Hedwig Marquardt | |
---|---|
Born |
Hedwig Frieda Käthe Marquardt November 28, 1884 Biere, Germany |
Died | April 14, 1969 Hanover, Germany |
(aged 84)
Nationality | German |
Known for | Ceramic art, Painting |
Movement | German Expressionism |
Hedwig Marquardt (28 November 1884 – 14 April 1969) is one of a relatively small number of women artists whose work belongs to the German expressionist tradition.
Hedwig Frieda Käthe Marquardt was the daughter of Johann Friedrich Marquardt and Hedwig Franziska Marquardt. Her father was the village doctor in Biere, a village near Magdeburg, Germany. She initially trained as an art teacher in Kassel, but went on to study art at the Kunstgewerbeschule Magdeburg and then, under Professor Engels, at an academy in Munich in 1906–09. Very few of her pictures before the 1920s survive. The earliest show the influence of contemporary German landscape painters, particularly those of the Worpswede School, and, in her figurative painting, that of Käthe Kollwitz. By 1912 Marquardt was living in Berlin and studied for a time under Lovis Corinth. The art of the avant garde she saw here (in particular the work of artists such as Franz Marc, Wassily Kandinsky and Lyonel Feininger) allowed her to develop the artistic idiom that she followed, broadly speaking, for the rest of her life in her painting and graphic work.

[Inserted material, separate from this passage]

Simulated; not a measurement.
{"formula": "CoTiV4O12", "space_group": "C2", "property": "dielectric response", "method": {"name": "r²SCAN+U (U = 2.3 eV on Co, 1.4 eV on Ti and 1 eV on V) finite displacements for the vibrations and the Born charges, by forces and Berry phases, and HSE06 perturbation theory for the electronic permittivity, at 0 K, in its magnetic order", "program": "dft", "known_error": "In our tests of this method on magnetic insulators in which HSE06 gave a value, most of them with a U, the electronic permittivity was typically 5% from the measured one (12 crystals, whose mean errors reached 10%), and the static one typically 7% (15, many measured at room temperature, whose mean errors reached 21%)."}, "notes": ["Perturbation theory here doesn't take r²SCAN with spin, so the electronic permittivity is HSE06's, on the same structure.", "The indices and the reflectance, at normal incidence, hold well below the gap and above the vibrations, and the polarisability is by Clausius and Mossotti's relation. A single permittivity is a mean over directions, and the single index and the reflectance follow from the mean electronic permittivity. The principal indices are listed lowest first, and the birefringence is their spread.", "Tensors have x along a and y in the plane of a and b, and a Born tensor is that of the atom at its site's listed position, with a row for each direction of the field. An element's sites are numbered in the structure's order.", "The listed frequencies are harmonic, at Γ and transverse, with each degenerate set given once. Stability away from Γ wasn't calculated.", "The static permittivity is for a cell that keeps its shape, so it leaves out any part from a piezoelectric strain.", "The remaining notes are on the crystal's structure and ground state.", "In our tests on oxides, the gap in r²SCAN with a U missed measured ones by 0.5 eV on average, and was about as often too wide as too narrow.", "r²SCAN+U can choose the wrong magnetic order, or give one to a crystal that really has none."], "caution": "Some of these results are doubtful; see the notes after them.", "structure": {"cell": {"a": 10.45, "b": 8.943, "c": 5.51, "beta": 109.31}, "sites": [["Co", "2a", 0, -0.0037, 0], ["Ti", "2b", 0, 0.1627, 0.5], ["V", "4c", 0.2137, 0.6853, 0.0438], ["V", "4c", 0.2193, 0.4776, 0.5703], ["O", "4c", 0.1023, 0.019, 0.3913], ["O", "4c", 0.1117, 0.1629, 0.869], ["O", "4c", 0.1284, 0.3209, 0.4683], ["O", "4c", 0.1471, 0.6183, 0.7357], ["O", "4c", 0.16, 0.5848, 0.25], ["O", "4c", 0.177, 0.8722, 0.0672]], "relaxed_in": "r²SCAN+U (U = 2.3 eV on Co, 1.4 eV on Ti and 1 eV on V)", "starting_structure": "a calculated one from the Alexandria database"}, "values": {"static_permittivity": 23.4, "electronic_permittivity": 4.48, "ionic_permittivity": 18.9, "refractive_index": 2.12, "principal_refractive_indices": [2.039, 2.139, 2.172], "birefringence": 0.133, "reflectance_below_the_gap": 0.129, "electronic_polarisability_Å3_per_formula_unit": 31.2, "static_permittivity_tensor": [[30.7, 0, -4.4], [0, 27.3, 0], [-4.4, 0, 12.1]], "electronic_permittivity_tensor": [[4.43, 0, -0.2], [0, 4.72, 0], [-0.2, 0, 4.31]], "born_charges_e": [{"site": "Co", "mean": 2.49, "tensor": [[2.51, 0, 0.35], [0, 2.3, 0], [0.05, 0, 2.66]]}, {"site": "Ti", "mean": 6.89, "tensor": [[8.44, 0, 0.69], [0, 7.31, 0], [0.04, 0, 4.93]]}, {"site": "V1", "mean": 4.59, "tensor": [[3.96, -0.83, -0.73], [0.08, 4.9, 0.61], [-0.19, 0.04, 4.9]]}, {"site": "V2", "mean": 4.96, "tensor": [[5.01, 1.97, -0.35], [1.36, 5.35, -0.71], [-0.77, 0.48, 4.51]]}, {"site": "O1", "mean": -2.79, "tensor": [[-4.39, 1.8, 0.28], [1.83, -2.25, -0.96], [0.52, -0.68, -1.73]]}, {"site": "O2", "mean": -2.26, "tensor": [[-3.36, -0.53, -1.37], [-0.44, -1.21, 0.4], [-0.87, 0.14, -2.2]]}, {"site": "O3", "mean": -2.8, "tensor": [[-2.94, -2.77, -0.41], [-2.26, -4.32, -0.43], [-0.36, -0.58, -1.13]]}, {"site": "O4", "mean": -2.14, "tensor": [[-1.03, 0.65, 0.87], [0.51, -1.51, -1.32], [0.77, -1.99, -3.89]]}, {"site": "O5", "mean": -2.05, "tensor": [[-1.4, -0.84, 1.1], [-0.81, -1.72, 1.54], [1.05, 1.65, -3.04]]}, {"site": "O6", "mean": -2.19, "tensor": [[-1.31, 1.33, 0.1], [0.85, -4.05, -0.88], [-0.19, -0.2, -1.21]]}], "infrared_active_frequencies_cm-1": [86, 96, 110, 120, 137, 142, 144, 155, 178, 187, 191, 209, 215, 222, 235, 241, 245, 254, 254, 275, 283, 303, 305, 313, 343, 350, 351, 357, 369, 374, 394, 396, 407, 437, 453, 458, 490, 521, 528, 581, 634, 719, 742, 765, 767, 785, 792, 863, 875, 920, 931], "permittivity_that_each_adds": [1.58, 0.04, 1.53, 1.03, 0.37, 1.26, 0.48, 1.12, 1.42, 0.07, 0.02, 0.01, 0.27, 0.54, 0.07, 0.08, 1.57, 0.7, 0.22, 0.03, 0.0, 0.74, 0.0, 0.16, 0.01, 0.68, 0.05, 0.08, 0.53, 0.05, 0.71, 0.15, 0.24, 0.18, 0.12, 0.28, 0.26, 0.15, 0.03, 0.61, 0.17, 0.3, 0.02, 0.06, 0.45, 0.01, 0.3, 0.02, 0.06, 0.02, 0.02], "other_optical_frequencies_cm-1": [], "highest_polar_longitudinal_frequency_cm-1": 993}, "ground_state": {"method": "r²SCAN+U", "program": "dft", "energy_above_hull_meV_per_atom": 59, "magnetic_order": "ferrimagnetic", "kind_of_order_is_decided_in_this_method": false}, "notes_on_the_results": {"notes": ["Of the 18.9 that the ions add to the mean permittivity, 1.58 comes from the vibration at 86 cm⁻¹ (kinetic energy 51% O and 43% V), 1.57 from that at 245 cm⁻¹ (53% O and 40% V) and 1.53 from that at 110 cm⁻¹ (55% O and 39% V). The polar vibrations' mean frequency, weighted by what each adds and taken over inverse squares, is 163 cm⁻¹.", "The lowest optical vibration's kinetic energy is 51% O and 43% V, and the highest one's 87% O and 12% V.", "Where the gap without exact exchange is narrow or closed, as it is here, HSE06's electronic permittivity can be far off.", "For comparison, the crystal was relaxed again and calculated wholly in PBEsol, with a U of 3.32 eV on Co and 2.4 eV on V. Its volume there is 0.1% larger. Its gap on the k-mesh is then 1.03 eV. That gives a mean electronic permittivity of 5.64 and a static one of 28.9, with the lowest vibration at 79 cm⁻¹. That relaxation, and any run in PBEsol with phonons or Berry phases, count in this record's times, but not in its values.", "The remaining notes are on the crystal's structure and ground state.", "The magnetic order is undecided, since the lowest states are too close to rank with confidence."]}, "run_times": {"this_property": ["r²SCAN+U finite-difference Γ-point phonons with their ground state (18 atoms, 108 k-points, spin-polarised): 34 min on 16 vCPUs (Intel Xeon).", "r²SCAN+U single point with Berry-phase polarisation, 55 runs (18 atoms, 252 k-points, spin-polarised): 68 s to 10 min each on 16 vCPUs (Intel Xeon), summing to 2.8 h.", "HSE06 single point (18 atoms, 36 k-points, spin-polarised): 7.5 min on 16 vCPUs (Intel Xeon).", "HSE06 DFPT permittivity and Born charges with their ground state (18 atoms, 36 k-points, further k-points of its own for the field's response, spin-polarised): 5.6 min on 32 vCPUs (AMD EPYC).", "PBEsol+U single point, 4 runs (18 atoms, spin-polarised): from 15 s (30 k-points, light settings) to 47 s (36 k-points) on 4 vCPUs (Intel Xeon), summing to 1.8 min.", "PBEsol+U single point (18 atoms, 168 k-points, spin-polarised): 42 s on 16 vCPUs (Intel Xeon).", "PBEsol+U search for the lowest filling of the orbitals, 2 runs (18 atoms, 12 k-points, spin-polarised, light settings): 16 s to 1.9 min each on 4 vCPUs (Intel Xeon).", "PBEsol+U relaxation (18 atoms, 36 k-points, spin-polarised, 7 steps): 36 s on 16 vCPUs (Intel Xeon).", "PBEsol+U single point with band energies, 3 runs (18 atoms, 168 k-points, spin-polarised): from 20 s (bands at 27 k-points) to 40 s (bands at 17 k-points) on 16 vCPUs (Intel Xeon), summing to 1.7 min.", "PBEsol+U DFPT Γ-point phonons, permittivity and Born charges with their ground state (18 atoms, 108 k-points, 144-point k-mesh for the field's response in a reduced basis, spin-polarised): 2.1 h on 16 vCPUs (Intel Xeon).", "Together these used 93 vCPU-hours."]}}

The figure of the horse, a symbol of energy and the free spirit, a recurrent image in her work, may derive from her country upbringing but also owes much to Marc. She exhibited in the Juryfreie Kunstschau in Berlin in 1911 and 1913 and the Magdeburg Kunstschau of 1912. In 1914 she painted a large crucifixion for the village church at Biere.
As for so many women artists, Marquardt found it hard to make a living from her art, particularly in the troubled period after the First World War. She turned to ceramics, leaving Berlin in 1921 and moving to Karlsruhe, where she worked at the Grossherzogliche Majolika Manufaktur as a ceramic painter, decorating the work of others, particularly the popular figurines of birds by Emil Pottner. In 1922 she met the sculptor and ceramic artist Augusta Kaiser, who called herself Gust Kaiser from 1922 on and who was also working at the time as a ceramics painter at the Karlsruhe factory.